In less than a month, the Calgary Men’s Chorus is sending a contingent to the GALA Choruses Festival in Denver, which is in the same country where 49 people were killed last night in a gay club by one man armed with an assault rifle that he got without a background check, despite being on FBI watch lists.

Up until this morning, my main worry was being able to remember all the insane dance moves we were roped in to learn in a couple of weeks.

But now, I’m scared of travelling to the country to the south of us. I don’t think I’m alone.

I’m more scared now than I was growing up in South Africa during the end of Apartheid, where being queer was illegal, where the first Pride march had participants marching with paper bags over their heads for fear of being recognised, arrested, assaulted, perhaps killed.

I was on the Pride 2001 committee with stalwarts from the first march, with a route through a very shady part of Johannesburg. In later years, rocks were thrown at the paraders and blood was spilled. It was dangerous then and it’s dangerous now.

Pride isn’t about washboard abs and tight brightly-coloured underwear and feather boas and high-energy dance music. We just happen to have good taste.

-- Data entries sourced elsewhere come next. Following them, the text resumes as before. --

Compound & Symmetry & Functional & DOS(E_F) (with SOC) [per eV per atom] \\
\hline
NiPt₅Se₁₂ & #12 & r2SCAN+rVV10 & 0.13 \\
Ba₃Pt₂Zn₄ & #12 & DFT (r2SCAN) & 0.66 \\
MgRh₂Sb & #123 & DFT (r2SCAN) & 0.31 \\
CuMnFeTe₃ & #11 & r2SCAN+rVV10 & 0.35 \\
DFT results

formula & symmetry & system & functional & remark & result \\
\hline
Al3PTe2 & I4/mmm & - & HSE06 & doubtful: it relaxed to a cell whose proportions differ from the given one's by over 8% & bulk modulus 30 GPa \\
SnBa3S4 & Pmm2 & at 4 GPa & HSE06 & - & calculated smallest direct gap 1.613 eV \\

Simulation summary

crystal	symmetry	measured	method	remark	result
delafossite YCuO2	R-3m	-	hybrid DFT (HSE06)	-	calculated least direct gap 4.02 eV
CuCd2GaTe4	I-42m	-	hybrid DFT (HSE06)	-	calculated least direct gap 1.32 eV; density 5.74 g/cm³; energy above competing phases 21 meV/atom
silver metaantimonate (AgSbO3)	C2/m	AgSbO3 (Fd-3m): band gap = 2.3 eV (powder, spectroscopic ellipsometry)	DFT (r2SCAN)	-	calculated least direct gap 0.65 eV
In1 K1 Te2	I4/mcm	-	hybrid DFT (HSE06)	-	calculated least direct gap 1.99 eV
Br3 Sb1 Sr3	Pm-3m	-	hybrid DFT (HSE06)	-	calculated least direct gap 2.29 eV
Cd3In2S6	R3	-	hybrid DFT (HSE06)	-	calculated least direct gap 2.28 eV
hübnerite (manganese tungsten oxide)	-	-	r2SCAN+U+rVV10	-	calculated least direct gap 2.59 eV
zinc tungsten oxide (ZnWO4)	P2/c	-	hybrid DFT (HSE06)	-	calculated least direct gap 4.43 eV
2H-carborundum	-	SiC (cubic, F-43m): smallest direct gap = 6.0 eV (300 K)	hybrid DFT (HSE06)	-	calculated least direct gap 5.06 eV
strontium dioxide (SrO2)	I4/mmm	-	hybrid DFT (HSE06)	-	calculated least direct gap 4.67 eV
Al1 N3 Si1 Sr1	P21	-	hybrid DFT (HSE06)	-	calculated least direct gap 4.75 eV
K2GeTe4	P21/c	K2GeTe4 (monoclinic): density = 4.23 g/cm³ (directly measured)	HSEsol	-	calculated least direct gap 1.89 eV; density 4.27 g/cm³; energy above competing phases 0 meV/atom
pyrochlore Ca2Ru2O7	-	-	DFT (r2SCAN)	-	calculated least direct gap 0.16 eV
orthophosphoric acid (H3PO4)	R3	-	hybrid DFT (HSE06)	-	calculated least direct gap 8.49 eV
KZn4P3	R-3m	-	LAK	-	calculated least direct gap 1.31 eV
S4 Si1 Te4 V4	F-43m	-	hybrid DFT (HSE06)	-	calculated least direct gap 0.89 eV
Al2 S4 V1	P-3m1	-	hybrid DFT (HSE06)	-	calculated least direct gap 1.97 eV
Ca4P2O	I4/mmm	-	hybrid DFT (HSE06)	-	calculated least direct gap 2.30 eV
Cd1 Cs1 Lu1 Te3	Cmcm	-	hybrid DFT (HSE06)	-	calculated least direct gap 2.27 eV
Ba2 C3 Mg1 O9	P31c	-	hybrid DFT (HSE06)	-	calculated least direct gap 6.16 eV
Ge1 Sc1 Se3	R-3	-	hybrid DFT (HSE06)	-	calculated least direct gap 2.06 eV
calcium nitride chloride (Ca2NCl)	R-3m	-	hybrid DFT (HSE06)	-	calculated least direct gap 3.47 eV
alpha-anhydrous cadmium sulfate	Pmn21	-	hybrid DFT (HSE06)	-	calculated least direct gap 5.57 eV
Ag1 Al1 Cs2 F6	Fm-3m	-	hybrid DFT (HSE06)	-	calculated least direct gap 5.70 eV; calculated band gap with spin-orbit coupling 5.62 eV
terbium sesquiselenide (Tb2Se3)	Pnma	-	HSE06+D3	4f levels left out	calculated least direct gap 0.77 eV
S1 Sc2 Se2	Fddd	-	hybrid DFT (HSE06)	-	calculated least direct gap 1.55 eV
Ca3N2	P-3m1	Ca3N2 (α, anti-bixbyite, Ia-3): band gap = 1.55 eV	hybrid DFT (HSE06)	-	calculated least direct gap 2.95 eV
Zn2SeS	P-4m2	-	hybrid DFT (HSE06)	-	calculated least direct gap 2.76 eV; calculated band gap with spin-orbit coupling 2.66 eV
zinc-blende GeSi	-	-	r2SCAN+rVV10	-	calculated least direct gap 2.22 eV
SiC4H8Br4	P-421c	-	hybrid DFT (HSE06)	-	calculated least direct gap 5.54 eV
Mg3Ni3MnO8	R-3m	-	r2SCAN+U	-	calculated least direct gap 2.78 eV
Lu1 O9 Sb3	P21/m	-	hybrid DFT (HSE06)	-	calculated least direct gap 3.38 eV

Calculations on an In atom (with a share of the trapped electrons; neighbours O at 2.12, 2.12, 2.16 and 2.50 Å; nearest metal Zn at 2.69 Å; 1.7 Å from the defect) at an O vacancy holding one H (charge -1; as H on metal; the missing O was bonded to 2 In and 2 Zn; nearest metals In at 1.7 Å, Zn at 1.8 Å, In at 2.1 Å, Zn at 2.3 Å and Ga at 3.4 Å) in reduced-density amorphous InGaZnO4 (ρ = 5.24 g cm⁻³) with LAK ΔSCF on r2SCAN geometries (remark: not checked against measurements; a learned potential made the glass; it may ionize in a larger cell; metals trap two of the electrons, and in HSE06 such forms are almost never as stable as charge +1; without the cell's charged background, about 0.2 eV higher per unit of positive charge) yield a core-level In 3d binding-energy shift (relative to its element's mean in the defect-free film) of -0.76 eV.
Task: estimate the DFT-r2SCAN result for MgIr3B (P-62m, No. 189).
Answer: ⟨q_Bader⟩(Mg) 1.65 e, ⟨q_Bader⟩(Ir) -0.61 e and ⟨q_Bader⟩(B) 0.18 e

Q: What does r²SCAN shifted to the HSE06 gap + spin-orbit coupling give for AgIn2Te3At (Cm)?
A: The calculated absorption onset relative to the band gap is 0.15 eV, the direct optical absorption onset E_onset at 10 μm⁻¹ is 2.04 eV, the α_dir(589 nm) is 12 per μm and the limiting efficiency of a 0.5-micrometre-thick solar cell based on the direct absorption spectrum is 26.7 %.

When a neutral Pd vacancy defect (Vac_Pd) in rhombohedral AlBaPd₂ (R-3m, rhombohedral) (pure-element reservoirs, 52-atom supercell) is calculated with DFT-HSE06 (remark: doubtful: it includes the strain energy of another functional's geometry), the formation enthalpy is 1.7 eV. When a neutral Ge vacancy defect (Vac_Ge) (site 2 of 7) in orthorhombic Ge₁₁Sn (Pmm2, orthorhombic) (supercell size: 24 atoms, chemical potential limit: Ge-rich) is calculated with DFT-r2SCAN (remark: doubtful), the formation enthalpy is 2.1 eV. When a neutral Ba vacancy defect (Vac_Ba) in rhombohedral BaCuGa₄Pt₂ (R-3m, rhombohedral) (pure-element reservoirs, 32-atom supercell) is calculated with SevenNet-l3i5 (machine-learned potential), the formation enthalpy is 2.1 eV. We ran DFT-PBEsol on a neutral Zn-on-Mg antisite (Zn_Mg) in monoclinic Cd₂MgSe₄Zn (Pm, monoclinic) (pure-element reservoirs, 32-atom supercell) and found that its formation enthalpy is 1.2 eV. We ran WC on a neutral In-on-Zn antisite (In_Zn) in cubic CoInZnZr (F-43m, cubic) (pure-element reservoirs, 32-atom supercell) (remark: doubtful: it includes the strain energy of another functional's geometry) and found that its formation enthalpy is 1.0 eV. When a neutral Ga vacancy in GaAl4N5 (Cm) (50-atom cell, from the pure elements) is calculated with DFT-HSE06, the formation enthalpy is 7.8 eV. We ran DFT-PBEsol on a neutral S-on-Hg antisite (S_Hg) in spinel mercury indium sulfide (pure-element reservoirs, 28-atom supercell) and found that its formation enthalpy is 1.8 eV. We ran N12 on a neutral Bi-on-In antisite (Bi_In) in rhombohedral BiHInRb (R3m, rhombohedral) (pure-element reservoirs, 32-atom supercell) (remark: doubtful: it includes the strain energy of another functional's geometry) and found that its formation enthalpy is 0.7 eV. When a neutral Co-on-Pt antisite (Co_Pt) in tetragonal CoFe₂Pt (I-4m2, tetragonal) (pure-element reservoirs, 36-atom supercell) is calculated with DFT-PBEsol, the formation enthalpy is 0.7 eV. When a neutral Hg-on-Se antisite (Hg_Se) (site 5 of 7) in triclinic Cd₅Hg₂Se₇ (P1, triclinic) (pure-element reservoirs, 28-atom supercell) is calculated with r2SCAN+D3(BJ)-ATM, the formation enthalpy is 3.2 eV. When a neutral Ag vacancy (site 1 of 2) in BaAg2GeSeTe3 (P1) (32-atom cell, from the pure elements) is calculated with DFT-HSE06 (remark: doubtful: it includes the strain energy of another functional's geometry), the formation enthalpy is 0.4 eV. We ran DFT (LDA) on a neutral Pb vacancy defect (Vac_Pb) in rhombohedral La₂O₆PbSn (R3, rhombohedral) (pure-element reservoirs, 40-atom supercell) (remark: doubtful: it includes the strain energy of another functional's geometry) and found that its formation enthalpy is 2.8 eV. When a neutral Ga vacancy defect (Vac_Ga) (site 2 of 6) in monoclinic Ga₆PSb₅ (Pm, monoclinic) (pure-element reservoirs, 24-atom supercell) is calculated with DFT-HSE06 (remark: doubtful: it includes the strain energy of another functional's geometry), the formation enthalpy is 3.3 eV. We ran mBEEF on a neutral Mg vacancy defect (Vac_Mg) in half-Heusler MgPtSn (pure-element reservoirs, 24-atom supercell) (remark: doubtful: it includes the strain energy of another functional's geometry) and found that its formation enthalpy is 2.5 eV. We ran DFT-r2SCAN on a neutral Ga vacancy defect (Vac_Ga) (5-fold site) in tetragonal AuBa₂Ga₃Ge₄ (P-4m2, tetragonal) (pure-element reservoirs, 30-atom supercell) and found that its formation enthalpy is 1.1 eV. We ran DFT-PBEsol on a neutral Cu-on-Ag antisite in MgAgCu2 (I-4m2) (32-atom cell, from the pure elements) and found that its formation enthalpy is 0.1 eV.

We’re not parading for you, we’re marching for our right to exist without being threatened. The fact that it looks like we’re having fun all the time is because we choose to celebrate the fact that we’re still alive, despite everything.

But that burden gets heavy.

And just think: I’m white and (mostly) male. I’m on the lowest difficulty setting. I’ve had a good life in comparison to my queer family of colour. My only stories about queer friends dying are a result of suicide and AIDS. Not government oppression and chemical castration, and not murder with an assault rifle in a “free” country.

If you think I chose this, if you think that the wonderful men, women and everything in between, who went before me, who fought and died to be recognised as equal, chose this, if you think we choose to be targeted, you’re mad. Absolutely and utterly mad.

At the end of the film The Imitation Game, there’s a piece in the credits about how nearly 50,000 men and women in the UK were criminalised and persecuted for being gay. Only Alan Turing was pardoned. Posthumously, after he committed suicide. For being gay. He helped bring an early end to the Second World War, and saved the lives of millions of people, but hey, he’s a sexual deviant so he must be put down.

Now 49 more people are dead. I’m pretty sure not all of them were gay. A lot of straight people enjoy going to gay clubs to have a good time. Last night there was a show at the Pulse night club in Orlando. I’d have invited my straight friends.

The police had to tune out the sound of 49 ringing phones in the carnage of the club this morning, of people phoning their loved ones to see if they’d made it out alive.

As my friend Kristian said, people are targeting us. People are targeting black lives too. It’s not that all lives don’t matter, but realise that we do matter.

You know what’s funny about this? When I went to sleep early this morning, I was still mourning the death of Christina Grimmie.